The most recent time I selected the song, a guy yelled out, "Who the hell played this shit?" The voice came from a table across the room at Noe's Bar, where I had been drinking Sierra and eating pizza. His friends mumbled their agreement that the song was, in fact, shit, despite the fact that they all were old enough to remember the first time it came on the radio.

Unfortunately for me, the answer to said question was an easy one. I'd been standing in front of the jukebox for the last 15 minutes, plugging in dollar bills. During the particularly spectacular, swooping brass solo toward the end of the song, all eyes turned to me.

"This song is awesome!" I protested, to assorted playful insults. It was time to pull out the big guns. "Dudes, the Foo Fighters covered it!"

By this time the table had broken up, and a few members of the party came over to the bar. Apparently a strange new person with bad taste in music was better than the same old band of regulars they usually sat with.

A blond woman in her late 40s smiled at me. It was the knowing smile of someone who appreciates a little Rafferty. "I like that song," she whispered in my ear. Before I knew it, I had half the bar sitting next to me.

Noe's Bar is, of course, in Noe Valley, and seems to have a bit of a friendly rivalry going with the Dubliner down the street. But no one could match the Irish brogue of my bartender that night, nor the excellent service I received. The place has a pubbish feel and one of those digital jukeboxes with an archive of every song ever recorded, which is always very dangerous.
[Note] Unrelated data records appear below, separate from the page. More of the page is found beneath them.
First-principles data

We ran RPBE//rev-vdW-DF2 on the dissociation of adsorbed CH2N into adsorbed CH2 and N on Si/Ti-terminated C54 TiSi2(131) (a < b < c setting) (remark: not checked against measurements) and found that its Δ_rE for separately adsorbed species is -0.50 eV.
We ran r²SCAN+rVV10 on the etch step HBr(g) → Br (on 2 Ru) + H (on 3 Ru) (HBr breaking its H-Br bond) on bare Ru(10-10) (0.92 nm² cell) (remark: not checked against measurements; its electronic state is in doubt; r2SCAN+rVV10's magnetism here may be an artefact) and found that its energy of reaction, separated reactants to product is -2.76 eV.
When the dissociation of adsorbed HCl into adsorbed Cl and H on Co/Si-terminated CoSi2(110) is calculated with r²SCAN+rVV10//rev-vdW-DF2 (remark: not checked against measurements), the Δ_rE for separately adsorbed species is -1.31 eV.
We ran r²SCAN+rVV10 on the reaction Ru(EtCp)2 → C14H17Ru* + H* (by C-H scission; Ru(EtCp)2 = bis(ethylcyclopentadienyl)ruthenium) at a full inhibitor layer of 3-hexyne (bound by hexyne → C6H9* + ½ H2; 3.3 per nm²) on clean molybdenum (110) surface (slab cell with a surface area of 1.54 nm²) (remark: not checked against measurements; the inhibitors move aside, over an unknown barrier) and found that its adsorbed-product state energy with respect to the isolated reactants is 0.15 eV.
When the reaction AlH(dmap)* → AlH* + dmap* on Al-terminated θ-CuAl2(001) (dmap: 1-dimethylamino-2-propoxide) is calculated with optB88-vdW//rev-vdW-DF2 (remark: this method puts whole depositions too far uphill), the Δ_rE for separately adsorbed species is 0.12 eV.
When the etch step (*Si)SiF3 → *SiF + SiF2(g) (SiF2 leaving; once the site has reacted with 2 F2) on (2×1)-reconstructed Si(100) carrying one F on every dimer atom (A = 1.18 nm² per surface cell) is calculated with RPBE//r²SCAN+rVV10 (remark: r2SCAN+rVV10 missed its lab check on desorption), the reaction energy to the separated products is 1.24 eV and the E_des of the gaseous product is -0.36 eV.
When the reaction Al(CH3)2BrCl* + TiBr3* → Ti(CH3)Br3* + Al(CH3)BrCl* on Al-terminated γ-TiAl(110) is calculated with RPBE//rev-vdW-DF2 (remark: this method puts whole depositions too far uphill; may include the slab's own magnetism), the Δ_rE for separately adsorbed species is -0.15 eV.
We ran rev-vdW-DF2 on CHCHO* → CHCO* + H* on Rh(211) (remark: not checked against measurements) and found that its Δ_rE for separately adsorbed species is -0.62 eV.
We ran RPBE//rev-vdW-DF2 on the reaction Ru(acac)3* → Ru(CH3C(O)CC(CH3)O)(acac)2* + H* on Ru/Si-terminated CsCl-type RuSi(110) (acac: acetylacetonate) (remark: this method puts whole depositions too far uphill) and found that its Δ_rE for separately adsorbed species is -0.96 eV.
We ran HSE06-D3(BJ)//r²SCAN+rVV10 on the reaction [C4H9O3P]H* + HfCl4 → [C4H9O3P]HfCl3* + HCl at a full inhibitor layer of butylphosphonic acid (bound by BuPO3H2 + OH* → PC4H10O3* + H2O; 3.4 per nm²) on amorphous SiO2 surface bearing 4.1 OH groups per nm² (slab cell with a surface area of 1.45 nm²) (remark: not checked against measurements; a chelated product may be lower; one patch of a glass that a learned potential made; the slab has a lower form) and found that its adsorbed-product state energy with respect to the isolated reactants is -1.19 eV.
We ran rev-vdW-DF2 on the elementary step Ir(CH2CHCH2)2* + O* → Ir(CH2CHCH2)(CH2CHCH)* + OH* on Ir(111) (remark: this method puts whole depositions too far uphill) and found that its Δ_rE for separately adsorbed species is -0.08 eV.
We ran RPBE//rev-vdW-DF2 on dissociation of adsorbed CH3CHC into CH2CHC* and H* on Al-terminated Al3Ta(110) (remark: not checked against measurements) and found that its Δ_rE for separately adsorbed species is 0.81 eV.
When the elementary step CH2CH* + O* → CH2C* + OH* on Co(0001) is calculated with r²SCAN+rVV10//rev-vdW-DF2 (remark: not checked against measurements), the Δ_rE for separately adsorbed species is -0.08 eV.
We ran rev-vdW-DF2//r²SCAN+rVV10 on the reaction O-H* + Ru(cymene)(chd) → O-Ru(cymene)(chd·H)* (Ru(cymene)(chd) = (1,3-cyclohexadiene)(p-cymene)ruthenium) on amorphous HfO2 with 6.7 OH per nm² (1.19 nm² cell) (remark: not checked against measurements; one patch of a glass that a learned potential made) and found that its adsorbed-product state energy with respect to the isolated reactants is -0.76 eV.
We ran optB88-vdW//rev-vdW-DF2 on SiCl2I2* ⟶ SiCl2I* + I* at the Ni-terminated (100) facet of δ-phase Ni2Si (lattice constants b < a < c) (remark: not checked against measurements; a bond is so stretched that an adsorbate may be little more than its pieces) and found that its Δ_rE for separately adsorbed species is -1.84 eV.
When the reaction Ni(tmeda)* → Ni* + tmeda* on Si-terminated NiSi2(111) (tmeda: tetramethylethylenediamine) is calculated with RPBE//rev-vdW-DF2 (remark: this method puts whole depositions too far uphill), the Δ_rE for separately adsorbed species is 0.23 eV.
We ran RPBE//rev-vdW-DF2 on H2* + I* → HI* + H* on the silicon-terminated (110) surface of Mo3Si (remark: not checked against measurements) and found that its Δ_rE for separately adsorbed species is 1.19 eV.
We ran rev-vdW-DF2 on r²SCAN+rVV10 geometries on the reaction Si-H + CH3OH → Si-OCH3 + H2 of one molecule with one Si-H bond in hydrogenated amorphous silicon carbonitride (SiCN:H) with 39% H (modelled as Si36N22C28H54) (at one 1.49 Å bond picked for a low transition state, with the attacked Si bonded to 1 H, 2 N and 1 C, and the leaving H to 1 Si) (remark: the same calculation in r2SCAN+rVV10 missed its lab check on reaction energies; the glass is a bond-switching model) and found that its reaction energy (relative to the gas-phase molecule and pristine glass, by-product in the gas phase, negative if exothermic) is -1.06 eV.
When the reaction AlH2(acac)* → AlH(acac)* + H* on Cu(111) (acac: acetylacetonate) is calculated with r²SCAN+rVV10//rev-vdW-DF2 (remark: this method puts whole depositions too far uphill), the Δ_rE for separately adsorbed species is -0.28 eV.
When the reaction O-H* + SiMe3(NEt2) → O-SiMe3* + HNEt2 (SiMe3(NEt2) = (diethylamino)trimethylsilane) on amorphous Al2O3 surface bearing 7.2 OH groups per nm² (slab cell with a surface area of 1.11 nm²) is calculated with HSE06-D3(BJ)//r²SCAN+rVV10 (remark: not checked against measurements; one patch of a glass that a learned potential made; the slab has a lower form), the adsorbed-product state energy with respect to the isolated reactants is -1.57 eV, the overall reaction energy, separated reactants to separated products is -1.16 eV and the by-product desorption energy is 0.41 eV.
When the reaction Hf(NMe2)4 → C8H23HfN4* + H* (by C-H scission, with the H going to the surface's N; Hf(NMe2)4 = tetrakis(dimethylamido)hafnium) on pristine (100) surface of TiN (slab cell with a surface area of 1.16 nm²) is calculated with optB88-vdW//r²SCAN+rVV10 (remark: not checked against measurements), the adsorbed-product state energy with respect to the isolated reactants is -1.60 eV.
We ran rev-vdW-DF2 on the decomposition of adsorbed HF to adsorbed atomic F and H on silicon-terminated IrSi(011) (b < a < c axis convention) (remark: not checked against measurements) and found that its Δ_rE for separately adsorbed species is -1.66 eV.
When the reaction aniline → NHPh* + H* (by N-H scission) on wz-CoO(0001) with 5.7 bridging OH nm⁻², as a model of the native oxide on cobalt (slab cell with a surface area of 1.40 nm²) is calculated with optB88-vdW//r²SCAN+rVV10 (remark: not checked against measurements; this method nearly closes the oxide's gap), the adsorbed-product state energy with respect to the isolated reactants is -1.05 eV.
We ran RPBE//rev-vdW-DF2 on the reaction AlH3F* → AlH3* + F* on W(110) (remark: this method puts whole depositions too far uphill) and found that its Δ_rE for separately adsorbed species is 1.09 eV.
We ran rev-vdW-DF2 on the reaction Mo(cyclo[CCHCHCHCH])(Cp)* → Mo(Cp)* + cyclo[CCHCHCHCH]* on Si-terminated tetragonal MoSi2(112) (remark: this method puts whole depositions too far uphill) and found that its Δ_rE for separately adsorbed species is -1.00 eV.
When the reaction SiMe3(NHSiMe3) → hmds* + H* (by N-H scission, opening one of the surface's Si-N bonds; SiMe3(NHSiMe3) = hexamethyldisilazane) on amorphous Si3N4 surface with 4.3 NH2 nm⁻² and 4.3 NH nm⁻² (slab cell with a surface area of 1.16 nm²) is calculated with HSE06-D3(BJ)//r²SCAN+rVV10 (remark: not checked against measurements; its edge-sharing tetrahedra may be unusually reactive; one patch of a glass that a learned potential made; the slab has a lower form), the annealed-surface reaction energy, separated reactants to adsorbed products is -0.22 eV.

A weathered old guy plunked next to me and gave me a leer. Bob Seger's "Hollywood Nights" (another of my unpopular picks) was playing, and despite my better judgment, I always do a bit of a slut dance when the bassline of that song comes on; sort of a "girl in a tube top boogieing down to Bon Jovi" hora, if you will. My new seatmate found this enticing. He said he was a taxi driver, if I needed a ride home. "Matter of fact," he went on, "I actually live five blocks away. You can stay with me."

"Yuck," I said (I'm tired of pretense).

He sensed that things weren't going the way he wanted, and so he leaned in and said, "I have cocaine."

"That's it!" the bartender shrieked in her thick Irish accent. "You're out of here! Don't you offer my customers cocaine!"

The creep sidled out, and the bartender called me "sweetie" and gave me a free beer. Exile's "Kiss You All Over" came on the jukebox. This place was amazing.

The blond woman voiced her approval of my song pick again. She had what I would call a rattled desperation, but I wasn't sure exactly what she was looking for. She was definitely drinking to escape something. You see a ton of people like that when you're out, but she was just a little bit different. For one thing, I liked her instantly, and it wasn't just because she liked the same crap music that I did.

"Do you want to play all sappy songs?" she asked me, gesturing to the jukebox. "I think I saw Ambrosia on there ..."

"Hell to the yes!" I replied, and we cued up a series of sap.

She said that she wanted to forget things. She said she was sick. She thought that her illness had gone away, but it was back. I could tell that she had spent a lot of time crying about it, and that she was indeed trying to get her mind on other things.

"Seals and Crofts!" she let out. I said they were a dang Christian group, but she corrected me and said that they were Baha'i. This babe knew her stuff.

"Little River Band!" I offered. The dollar bills got sucked up, one by one. The woman said that she used to work for Warner Brothers, adding that the biggest bitch she ever had to deal with was k.d. lang, which surprised me. We were dancing at the end of the bar to Ambrosia and singing along. A few patrons were staring, but for the most part no one gave a shit. Nope, the people who gave a shit cleared out pretty quick.